### What this task involves
Copy out the lines below that hold the word "theoretical".

### Data
★ ★ ★ ★ ★ ★ ★

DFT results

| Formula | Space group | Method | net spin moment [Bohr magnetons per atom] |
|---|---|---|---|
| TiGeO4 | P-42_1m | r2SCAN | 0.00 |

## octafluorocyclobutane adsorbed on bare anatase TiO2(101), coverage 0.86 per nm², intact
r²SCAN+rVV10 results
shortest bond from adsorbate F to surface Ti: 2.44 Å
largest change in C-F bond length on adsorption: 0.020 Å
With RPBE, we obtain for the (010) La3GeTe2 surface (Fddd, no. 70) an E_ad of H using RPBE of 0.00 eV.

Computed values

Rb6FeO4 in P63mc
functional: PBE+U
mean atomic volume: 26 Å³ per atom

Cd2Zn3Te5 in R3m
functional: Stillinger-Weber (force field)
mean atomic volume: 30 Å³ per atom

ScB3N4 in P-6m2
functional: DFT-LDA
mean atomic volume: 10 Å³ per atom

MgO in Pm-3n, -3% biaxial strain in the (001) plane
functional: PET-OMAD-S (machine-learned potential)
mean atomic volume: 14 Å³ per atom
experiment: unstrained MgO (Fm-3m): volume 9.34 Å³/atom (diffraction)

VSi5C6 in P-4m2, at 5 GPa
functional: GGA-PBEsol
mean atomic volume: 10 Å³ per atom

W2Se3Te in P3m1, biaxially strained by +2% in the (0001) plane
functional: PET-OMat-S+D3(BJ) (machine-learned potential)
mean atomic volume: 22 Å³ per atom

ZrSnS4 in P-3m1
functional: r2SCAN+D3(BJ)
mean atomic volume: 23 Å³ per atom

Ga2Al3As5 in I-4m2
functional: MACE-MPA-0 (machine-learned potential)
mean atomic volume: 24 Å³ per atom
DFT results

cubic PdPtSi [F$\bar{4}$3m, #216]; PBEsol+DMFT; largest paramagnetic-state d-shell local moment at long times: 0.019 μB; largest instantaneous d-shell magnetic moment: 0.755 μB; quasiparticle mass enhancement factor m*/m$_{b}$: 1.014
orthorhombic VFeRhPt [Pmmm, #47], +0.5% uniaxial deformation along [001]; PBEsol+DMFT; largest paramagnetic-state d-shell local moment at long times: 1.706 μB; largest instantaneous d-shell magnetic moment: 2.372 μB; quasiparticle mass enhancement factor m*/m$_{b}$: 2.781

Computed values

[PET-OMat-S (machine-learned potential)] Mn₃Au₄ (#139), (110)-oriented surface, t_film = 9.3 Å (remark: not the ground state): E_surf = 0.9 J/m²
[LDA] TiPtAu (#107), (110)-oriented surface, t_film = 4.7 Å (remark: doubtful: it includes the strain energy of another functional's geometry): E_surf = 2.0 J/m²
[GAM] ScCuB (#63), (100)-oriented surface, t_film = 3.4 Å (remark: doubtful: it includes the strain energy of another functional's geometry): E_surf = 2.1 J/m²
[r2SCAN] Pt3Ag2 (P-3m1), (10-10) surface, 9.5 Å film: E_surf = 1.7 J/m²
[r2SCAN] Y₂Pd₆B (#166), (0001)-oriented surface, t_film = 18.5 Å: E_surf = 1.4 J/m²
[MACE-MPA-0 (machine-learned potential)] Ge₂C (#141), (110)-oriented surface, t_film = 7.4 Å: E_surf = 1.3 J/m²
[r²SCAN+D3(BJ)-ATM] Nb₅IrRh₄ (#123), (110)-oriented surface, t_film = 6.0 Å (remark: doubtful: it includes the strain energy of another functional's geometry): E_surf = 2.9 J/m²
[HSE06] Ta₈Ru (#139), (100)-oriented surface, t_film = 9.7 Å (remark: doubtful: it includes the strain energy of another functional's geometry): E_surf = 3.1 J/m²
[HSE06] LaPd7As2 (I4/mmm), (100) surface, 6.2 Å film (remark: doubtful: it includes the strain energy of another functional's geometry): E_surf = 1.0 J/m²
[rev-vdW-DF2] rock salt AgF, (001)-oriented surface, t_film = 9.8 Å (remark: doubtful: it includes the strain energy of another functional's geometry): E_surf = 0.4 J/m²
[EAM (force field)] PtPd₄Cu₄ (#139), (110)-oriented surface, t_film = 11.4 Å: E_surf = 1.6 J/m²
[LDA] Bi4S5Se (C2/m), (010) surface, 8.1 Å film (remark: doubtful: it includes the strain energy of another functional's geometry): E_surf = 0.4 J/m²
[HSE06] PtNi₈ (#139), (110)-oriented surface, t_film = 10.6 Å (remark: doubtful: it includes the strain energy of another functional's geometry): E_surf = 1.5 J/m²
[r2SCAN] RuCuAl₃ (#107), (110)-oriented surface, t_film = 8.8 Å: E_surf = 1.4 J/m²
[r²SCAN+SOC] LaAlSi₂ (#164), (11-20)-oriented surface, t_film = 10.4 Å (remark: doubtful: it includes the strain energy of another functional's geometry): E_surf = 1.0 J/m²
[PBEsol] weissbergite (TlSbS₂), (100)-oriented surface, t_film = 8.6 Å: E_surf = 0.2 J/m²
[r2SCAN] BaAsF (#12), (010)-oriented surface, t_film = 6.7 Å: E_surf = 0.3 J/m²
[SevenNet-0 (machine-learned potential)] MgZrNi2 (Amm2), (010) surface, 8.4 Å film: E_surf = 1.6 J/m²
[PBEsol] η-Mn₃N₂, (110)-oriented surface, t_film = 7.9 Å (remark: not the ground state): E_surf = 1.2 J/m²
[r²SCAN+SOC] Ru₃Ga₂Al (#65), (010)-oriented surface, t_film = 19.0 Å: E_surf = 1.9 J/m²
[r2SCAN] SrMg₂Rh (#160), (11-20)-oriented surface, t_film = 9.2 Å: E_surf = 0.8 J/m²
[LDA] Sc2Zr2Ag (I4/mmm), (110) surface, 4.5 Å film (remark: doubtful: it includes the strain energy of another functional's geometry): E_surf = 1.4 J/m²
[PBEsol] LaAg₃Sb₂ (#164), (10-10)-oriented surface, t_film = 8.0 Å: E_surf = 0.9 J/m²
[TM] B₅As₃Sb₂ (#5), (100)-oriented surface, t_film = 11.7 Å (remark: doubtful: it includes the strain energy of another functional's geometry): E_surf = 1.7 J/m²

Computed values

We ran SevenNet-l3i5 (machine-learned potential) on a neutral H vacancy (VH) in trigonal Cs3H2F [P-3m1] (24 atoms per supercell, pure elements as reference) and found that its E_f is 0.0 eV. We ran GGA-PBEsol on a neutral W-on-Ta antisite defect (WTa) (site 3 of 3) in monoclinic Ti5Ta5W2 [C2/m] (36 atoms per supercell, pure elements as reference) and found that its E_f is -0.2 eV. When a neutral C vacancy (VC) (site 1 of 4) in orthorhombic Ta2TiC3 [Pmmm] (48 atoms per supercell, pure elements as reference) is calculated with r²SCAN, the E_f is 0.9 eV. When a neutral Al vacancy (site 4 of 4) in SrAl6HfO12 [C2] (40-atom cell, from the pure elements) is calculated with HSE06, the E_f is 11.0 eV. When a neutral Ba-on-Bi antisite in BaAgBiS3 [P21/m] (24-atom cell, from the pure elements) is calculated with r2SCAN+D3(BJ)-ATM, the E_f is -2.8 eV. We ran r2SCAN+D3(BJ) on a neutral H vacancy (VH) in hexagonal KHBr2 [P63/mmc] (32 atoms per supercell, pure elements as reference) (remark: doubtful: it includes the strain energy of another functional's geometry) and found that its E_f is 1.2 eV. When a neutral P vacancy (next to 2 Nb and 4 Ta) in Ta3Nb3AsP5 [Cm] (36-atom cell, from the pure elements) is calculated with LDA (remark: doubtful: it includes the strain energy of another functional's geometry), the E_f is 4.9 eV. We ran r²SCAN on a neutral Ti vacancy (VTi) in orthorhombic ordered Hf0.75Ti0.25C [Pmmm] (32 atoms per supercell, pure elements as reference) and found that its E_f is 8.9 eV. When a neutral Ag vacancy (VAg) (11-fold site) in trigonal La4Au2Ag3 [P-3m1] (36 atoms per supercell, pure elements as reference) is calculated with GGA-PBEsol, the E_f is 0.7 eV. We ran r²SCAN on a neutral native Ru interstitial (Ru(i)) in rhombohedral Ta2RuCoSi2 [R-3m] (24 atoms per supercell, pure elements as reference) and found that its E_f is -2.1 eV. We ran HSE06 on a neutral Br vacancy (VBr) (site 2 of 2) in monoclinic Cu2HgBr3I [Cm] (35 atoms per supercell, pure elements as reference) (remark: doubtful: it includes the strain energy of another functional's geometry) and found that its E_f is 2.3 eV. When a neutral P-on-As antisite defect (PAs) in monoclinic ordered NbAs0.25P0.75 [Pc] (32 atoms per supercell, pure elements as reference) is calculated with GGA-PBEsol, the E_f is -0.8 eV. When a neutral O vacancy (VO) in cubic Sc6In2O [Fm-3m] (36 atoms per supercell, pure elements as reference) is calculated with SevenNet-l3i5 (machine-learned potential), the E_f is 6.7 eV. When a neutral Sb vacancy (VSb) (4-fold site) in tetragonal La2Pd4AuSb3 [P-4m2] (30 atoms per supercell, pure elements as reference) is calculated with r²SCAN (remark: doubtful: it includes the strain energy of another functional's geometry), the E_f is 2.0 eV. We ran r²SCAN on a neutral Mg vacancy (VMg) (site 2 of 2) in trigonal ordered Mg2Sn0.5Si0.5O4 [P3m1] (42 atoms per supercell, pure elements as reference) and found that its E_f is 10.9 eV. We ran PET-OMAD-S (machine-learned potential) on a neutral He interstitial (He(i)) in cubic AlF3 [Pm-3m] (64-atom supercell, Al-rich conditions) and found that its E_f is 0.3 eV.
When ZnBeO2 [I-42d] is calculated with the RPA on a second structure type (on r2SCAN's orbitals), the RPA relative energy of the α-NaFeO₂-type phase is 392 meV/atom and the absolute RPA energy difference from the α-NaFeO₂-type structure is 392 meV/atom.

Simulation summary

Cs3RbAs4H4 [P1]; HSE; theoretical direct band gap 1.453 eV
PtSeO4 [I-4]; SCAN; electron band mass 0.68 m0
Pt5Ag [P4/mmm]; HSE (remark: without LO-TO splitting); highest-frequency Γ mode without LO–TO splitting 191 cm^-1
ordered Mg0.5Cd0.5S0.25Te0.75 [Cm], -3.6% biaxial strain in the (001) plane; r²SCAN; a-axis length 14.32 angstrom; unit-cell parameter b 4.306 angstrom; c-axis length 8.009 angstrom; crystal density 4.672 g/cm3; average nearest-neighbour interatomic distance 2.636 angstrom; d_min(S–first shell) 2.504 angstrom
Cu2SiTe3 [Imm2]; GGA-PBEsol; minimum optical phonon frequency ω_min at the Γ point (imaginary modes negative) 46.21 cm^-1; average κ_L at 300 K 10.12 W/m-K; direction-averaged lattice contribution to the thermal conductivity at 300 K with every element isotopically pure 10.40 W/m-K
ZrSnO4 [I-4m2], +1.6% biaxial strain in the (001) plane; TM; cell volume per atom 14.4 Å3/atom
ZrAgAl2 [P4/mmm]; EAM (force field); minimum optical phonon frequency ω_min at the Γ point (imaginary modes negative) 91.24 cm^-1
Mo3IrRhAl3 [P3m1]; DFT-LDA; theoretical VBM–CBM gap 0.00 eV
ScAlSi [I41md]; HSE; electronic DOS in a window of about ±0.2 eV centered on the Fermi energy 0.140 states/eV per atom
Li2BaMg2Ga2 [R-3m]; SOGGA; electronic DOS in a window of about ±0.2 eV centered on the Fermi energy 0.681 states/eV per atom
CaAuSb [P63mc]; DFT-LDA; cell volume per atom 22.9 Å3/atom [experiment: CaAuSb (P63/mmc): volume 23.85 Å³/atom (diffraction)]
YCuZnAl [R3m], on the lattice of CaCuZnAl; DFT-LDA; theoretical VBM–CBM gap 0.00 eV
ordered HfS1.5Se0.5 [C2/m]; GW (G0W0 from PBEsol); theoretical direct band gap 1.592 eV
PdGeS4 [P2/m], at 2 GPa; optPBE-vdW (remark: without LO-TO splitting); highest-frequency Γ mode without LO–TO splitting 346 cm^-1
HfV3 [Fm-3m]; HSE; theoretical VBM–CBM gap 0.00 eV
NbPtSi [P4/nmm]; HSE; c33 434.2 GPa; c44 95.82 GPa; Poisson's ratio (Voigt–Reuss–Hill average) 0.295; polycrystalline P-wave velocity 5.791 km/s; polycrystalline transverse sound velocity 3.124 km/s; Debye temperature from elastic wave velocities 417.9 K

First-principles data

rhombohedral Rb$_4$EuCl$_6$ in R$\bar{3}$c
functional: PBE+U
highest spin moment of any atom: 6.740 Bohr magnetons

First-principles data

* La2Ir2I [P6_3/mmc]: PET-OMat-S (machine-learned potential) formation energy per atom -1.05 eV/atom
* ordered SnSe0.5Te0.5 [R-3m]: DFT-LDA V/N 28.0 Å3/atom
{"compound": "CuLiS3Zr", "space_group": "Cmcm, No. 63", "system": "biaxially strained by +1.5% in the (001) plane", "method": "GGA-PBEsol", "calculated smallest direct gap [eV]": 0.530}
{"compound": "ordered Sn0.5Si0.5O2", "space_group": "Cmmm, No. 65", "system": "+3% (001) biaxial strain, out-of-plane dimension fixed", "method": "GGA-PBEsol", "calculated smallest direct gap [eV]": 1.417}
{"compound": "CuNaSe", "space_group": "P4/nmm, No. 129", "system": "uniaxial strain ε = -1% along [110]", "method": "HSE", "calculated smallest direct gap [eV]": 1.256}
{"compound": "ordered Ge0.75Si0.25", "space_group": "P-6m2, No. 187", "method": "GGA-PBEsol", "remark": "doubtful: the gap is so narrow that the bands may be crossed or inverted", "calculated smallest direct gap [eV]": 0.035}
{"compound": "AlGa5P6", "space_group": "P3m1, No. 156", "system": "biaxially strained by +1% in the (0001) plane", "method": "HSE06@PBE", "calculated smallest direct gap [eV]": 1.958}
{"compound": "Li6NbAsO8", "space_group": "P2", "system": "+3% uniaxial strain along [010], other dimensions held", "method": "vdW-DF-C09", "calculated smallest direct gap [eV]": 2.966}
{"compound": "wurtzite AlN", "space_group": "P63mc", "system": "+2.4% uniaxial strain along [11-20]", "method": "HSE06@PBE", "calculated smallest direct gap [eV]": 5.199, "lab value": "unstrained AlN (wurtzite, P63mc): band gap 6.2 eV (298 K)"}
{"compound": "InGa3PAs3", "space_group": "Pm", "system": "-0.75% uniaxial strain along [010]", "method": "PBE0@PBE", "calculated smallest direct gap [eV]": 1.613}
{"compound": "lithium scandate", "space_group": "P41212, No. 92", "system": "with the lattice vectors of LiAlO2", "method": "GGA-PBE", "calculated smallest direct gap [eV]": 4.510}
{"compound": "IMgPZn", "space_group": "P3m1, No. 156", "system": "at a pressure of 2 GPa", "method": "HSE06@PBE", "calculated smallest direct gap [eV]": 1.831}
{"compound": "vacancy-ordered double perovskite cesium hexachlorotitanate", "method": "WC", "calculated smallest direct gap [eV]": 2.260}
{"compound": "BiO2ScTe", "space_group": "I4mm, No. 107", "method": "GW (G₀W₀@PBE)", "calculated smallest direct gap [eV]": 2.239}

★ ★ ★ ★ ★ ★ ★

### Output of the exercise
Cs3RbAs4H4 [P1]; HSE; theoretical direct band gap 1.453 eV
Mo3IrRhAl3 [P3m1]; DFT-LDA; theoretical VBM–CBM gap 0.00 eV
YCuZnAl [R3m], on the lattice of CaCuZnAl; DFT-LDA; theoretical VBM–CBM gap 0.00 eV
ordered HfS1.5Se0.5 [C2/m]; GW (G0W0 from PBEsol); theoretical direct band gap 1.592 eV
HfV3 [Fm-3m]; HSE; theoretical VBM–CBM gap 0.00 eV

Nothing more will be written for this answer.